Black hole binaries can also form as a result of exchange interactions, but the process is different because black hole progenitors will evolve so quickly in relation to the relaxation time of most globular clusters [141, 218]. One scenario that generates black hole binaries in globular clusters is described by Portegies Zwart and McMillan [189]. Stellar mass black holes of mass M ∼ 10 M will be born early in the life of a globular cluster and, through mass segregation, they will quickly sink to the core. Once in the core, these black holes will be so much more massive than the field stars that they will effectively form their own cluster and interact solely with themselves. Single black holes will form binaries with other black holes through three-body encounters; any black holes which are in binaries with other stars will team up with another black hole through exchange encounters. This population of black holes and black hole binaries will then evolve separately from the rest of the cluster as no other stars will be massive enough to affect its dynamics.

Current intermediate mass black hole (IMBH) formation scenarios that involve globular clusters can also affect the dynamics of the globular cluster evolution, and therefore, can affect the evolution of binaries within the cluster. In the two most common scenarios, an IMBH is either formed early in the life of the globular cluster through runaway mergers of massive stars [185, 70, 91] or it is formed through the gradual accumulation of black holes throughout the lifetime of the globular cluster [159]. The existence of an IMBH in a globular cluster can also alter its density profile, and this can have an affect on the rest of the dynamics of the cluster [16].

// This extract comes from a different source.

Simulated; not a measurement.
{"formula": "AgIn0.5Rh0.5O2", "space_group": "R-3m", "property": "random alloy", "of": {"alloy": "AgIn1-xRhxO2", "x": 0.5}, "method": {"name": "r²SCAN on a special quasirandom cell of 120 atoms, at 0 K and without the entropy of mixing; the gap is HSE06's without spin–orbit coupling, self-consistent on one k-point, plus what a dense mesh adds in the end members, and with degenerate band edges averaged", "program": "The DFT code, and icet 4.0 for the arrangement", "known_error": "In our tests on 13 compounds of Ru, Rh or Os without moments, to which it gave under 2.3 eV, HSE06's gap was always wider than the measured one, by 0.35 eV on average; in 15 alloys, mostly of tetrahedral semiconductors, its bowing was 0.2 eV off on average."}, "notes": ["The gap with spin–orbit coupling is HSE06's, less the 0.02 eV that the coupling takes from the end members' gaps in r²SCAN, in proportion.", "The distances are means over each shared site's 6 nearest atoms.", "The formation energy is relative to fcc Ag, fcc Rh, tetragonal In and O₂ molecules.", "Coordinates of k are in the reciprocal axes of the conventional cell."], "values": {"band_gap_eV": 2.04, "band_gap_with_spin_orbit_eV": 2.02, "gap_type": "indirect", "valence_top_at": "zone-boundary point k = (0, 0.5, 1)", "conduction_bottom_at": "Γ", "bowing_at_this_x_eV": 1.3, "end_members_gaps_in_this_structure_eV": {"AgInO2": 1.62, "AgRhO2": 2.11}, "mixing_energy_meV_per_atom": 6.5, "interaction_parameter_eV_per_shared_site": 0.104, "formation_energy_eV_per_atom": -0.974, "density_g_per_cm3": 7.54, "volume_Å3_per_atom": 13.7, "volume_above_vegards_law_percent": -0.2, "mean_nearest_neighbour_distances_Å": {"In–O": 2.17, "Rh–O": 2.06}}, "structure": {"cell": {"a": 3.178, "c": 18.803}, "sites": [["Ag", "3a", 0, 0, 0], [{"In": 0.5, "Rh": 0.5}, "3b", 0, 0, 0.5], ["O", "6c", 0, 0, 0.1112]], "relaxed_in": "r²SCAN", "starting_structure": "one between the relaxed AgInO2 and AgRhO2, both begun in the structure of AgInO2, which is a measured one from the Crystallography Open Database"}, "ground_state": {"method": "r²SCAN", "program": "dft", "energy_above_hull_meV_per_atom": 6}, "notes_on_the_results": {"notes": ["The bowing is of the gap from zone-boundary point k = (0, 0.5, 1) to Γ, which is 1.63 eV in AgInO2 and 3.10 in AgRhO2.", "The structure is the supercell's average, in AgInO2's symmetry, and the atoms lie up to 0.17 Å from its sites. A learned potential took the relaxation's first steps, and DFT finished it."]}, "run_times": {"this_property": ["r²SCAN single point, 12 runs: from 3 s (4 atoms, 196 k-points, spin-polarised) to 11 s (8 atoms, 100 k-points, spin-polarised, light settings) on 4 vCPUs (AMD EPYC), summing to 81 s.", "r²SCAN relaxation, 2 runs (4 atoms): 5 s (432 k-points, 5 steps) and 10 s (256 k-points, 4 steps) on 4 vCPUs (AMD EPYC).", "r²SCAN relaxation (120 atoms, 2×2×2 k-mesh, 4 steps): 2.4 min on 16 vCPUs (AMD EPYC).", "r²SCAN single point with band energies, 6 runs (4 atoms): from 5 s (400 k-points, bands at 33 k-points) to 11 s (400 k-points, bands at 269 k-points) on 4 vCPUs (AMD EPYC), summing to 43 s.", "r²SCAN single point with band energies (120 atoms, 1 k-point, bands at 16 k-points): 2.0 min on 16 vCPUs (AMD EPYC).", "The learned potential PET-MAD, first guess at the structure, which DFT may not use (4 atoms): 14 s on 4 vCPUs (AMD EPYC).", "The learned potential PET-MAD, relaxations of the shaken end members, with the choice of their supercell (120 atoms): 78 s on 4 vCPUs (AMD EPYC).", "HSE06 single point with band energies, 4 runs (4 atoms, bands at 6 k-points): from 11 s (30 k-points) to 20 s (432 k-points) on 16 vCPUs, summing to 61 s.", "icet and the learned potential PET-MAD, search for a special quasirandom structure, and its relaxation to start DFT from (120 atoms): 68 s on 4 vCPUs (AMD EPYC).", "r²SCAN+SOC single point with band energies, 2 runs (4 atoms, 30 k-points, bands at 6 k-points): 7 s each on 4 vCPUs (AMD EPYC).", "HSE06 single point with unfolded bands (120 atoms, 1 k-point, bands at 4 k-points): 40 min on 32 vCPUs (AMD EPYC).", "Together these used 23 vCPU-hours.", "Its runs, timed or not, include those on its pure end members."]}}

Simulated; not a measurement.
{"formula": "Y4Co2Ga5", "space_group": "P2/m", "property": "electric field gradients and quadrupole couplings", "method": {"name": "r²SCAN", "program": "dft", "known_error": "In our tests on 74 crystals, none a known magnet or with a U, 83 quadrupole couplings lay typically 10% from the measured ones, but small ones can be far off, and in four salts with nearly degenerate d orbitals Fe's Mössbauer splittings were mostly 1.6 to 3 times too large."}, "notes": ["The gradients are for atoms at rest. Vzz is the tensor's principal value of largest size. A coupling is the size of eQVzz/h, for the isotope's tabulated quadrupole moment Q (Stone, IAEA, INDC(NDS)-0833, 2021). A site's number counts its element's sites in the structure's order.", "The gradients are those of the magnetic state, whose order, uneven filling of the orbitals or slight distortion can give a site a gradient or an asymmetry that the structure's symmetry forbids. Where it makes a site's atoms differ, the largest is given. An NQR line leaves out the hyperfine field of that order, which would split it.", "The remaining notes are on the crystal's structure and ground state.", "r²SCAN puts the magnetic metals Cr, Fe and Co too low in energy beside many of their compounds, so one that has been made can seem unstable, most of all where that element is among its competing phases.", "r²SCAN can give a metal moments that are too large, or that the real one lacks, and can choose the wrong order."], "caution": "Some of these results are doubtful; see the notes after them.", "structure": {"cell": {"a": 7.011, "b": 3.567, "c": 8.971, "beta": 94.91}, "sites": [["Y", "2m", 0.2477, 0, 0.5602], ["Y", "2m", 0.331, 0, 0.1359], ["Co", "2n", 0.4402, 0.5, 0.3734], ["Ga", "1b", 0, 0.5, 0], ["Ga", "2n", 0.0638, 0.5, 0.3003], ["Ga", "2n", 0.3108, 0.5, 0.8401]], "relaxed_in": "r²SCAN", "starting_structure": "a guess, made by putting other elements into a structure that a learned potential had relaxed, and scaling its cell"}, "values": {"sites": {"Y1": {"Vzz_1e21_V_per_m2": 3.13, "asymmetry": 0.46}, "Y2": {"Vzz_1e21_V_per_m2": 2.58, "asymmetry": 0.27}, "Co": {"Vzz_1e21_V_per_m2": 5.32, "asymmetry": 0.63, "isotope": "59Co", "quadrupole_coupling_size_MHz": 54.0, "highest_NQR_line_MHz": 11.1}, "Ga1": {"Vzz_1e21_V_per_m2": -8.21, "asymmetry": 0.63, "Vzz_axis": "at 49° to its shortest bond (to Ga)", "isotope": "69Ga", "quadrupole_coupling_size_MHz": 33.9, "highest_NQR_line_MHz": 18.0}, "Ga2": {"Vzz_1e21_V_per_m2": -7.45, "asymmetry": 0.45, "Vzz_axis": "at 27° to its shortest bond (to Co)", "isotope": "69Ga", "quadrupole_coupling_size_MHz": 30.8, "highest_NQR_line_MHz": 15.9}, "Ga3": {"Vzz_1e21_V_per_m2": -5.58, "asymmetry": 0.54, "Vzz_axis": "at 28° to its shortest bond (to Co)", "isotope": "69Ga", "quadrupole_coupling_size_MHz": 23.1, "highest_NQR_line_MHz": 12.1}}}, "ground_state": {"method": "r²SCAN", "program": "dft", "energy_above_hull_meV_per_atom": 189, "magnetic_order": "antiferromagnetic", "kind_of_order_is_decided_in_this_method": false}, "notes_on_the_results": {"notes": ["By Löwdin's projections, Ga1's p orbital along the axis of Vzz holds 0.84 electrons, and the two across it 0.65 each on average; Ga2's p orbital along the axis of Vzz holds 0.89 electrons, and the two across it 0.72 each on average; Ga3's p orbital along the axis of Vzz holds 0.86 electrons, and the two across it 0.72 each on average. These counts move charge from anions to cations, so they compare only between sites with like neighbours, and to about 0.03 electron. In our tests an imbalance of under 0.2 electron followed the gradient poorly.", "At Y1, Y2 and Co, a coarser mesh of k-points may change the gradient by up to a quarter, or by 0.04 × 10²¹ V/m² where it is small.", "The remaining notes are on the crystal's structure and ground state.", "Started from a learned potential's guess instead, DFT relaxes the crystal into another form, with space group P2/m and 20.84 Å³ per atom, which is 30 meV per atom lower, and which the energy above the hull doesn't count.", "The magnetic order is undecided, since the lowest states are too close to rank with confidence."]}, "run_times": {"this_property": ["r²SCAN single point with electric field gradients, 2 runs (22 atoms, spin-polarised): 62 s (210 k-points) and 1.8 min (432 k-points) on 16 vCPUs (AMD EPYC).", "r²SCAN single point (22 atoms, 210 k-points, spin-polarised): 88 s on 16 vCPUs (AMD EPYC).", "Together these used 69 vCPU-minutes."]}}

We have seen how the dynamics of globular clusters can enhance the population of progenitors to relativistic binaries, making the standard channels of mass-transfer more likely to occur. In addition, globular cluster dynamics can open up new channels for the formation of relativistic binaries by inserting evolved, stellar remnants such as neutron stars or white dwarfs into binary systems and by shrinking the orbits of binary systems to enhance the likelihood of mass exchange. Finally, binary-single star encounters can simply create relativistic binaries by inserting two evolved objects into a binary and then shrinking the orbit to ultracompact periods. We next discuss the probable rates for the formation of such systems and the dynamical simulations that are used to synthesize globular cluster populations of relativistic binaries.

5 Dynamical Evolution

Simulations of the populations of relativistic binaries in globular clusters rely on the interplay between the evolution of individual stars in the progenitor systems and the evolution of globular clusters. The evolution of stars in the progenitor systems has been discussed in the previous Section 4 and we now turn to techniques for simulating the evolution of globular clusters.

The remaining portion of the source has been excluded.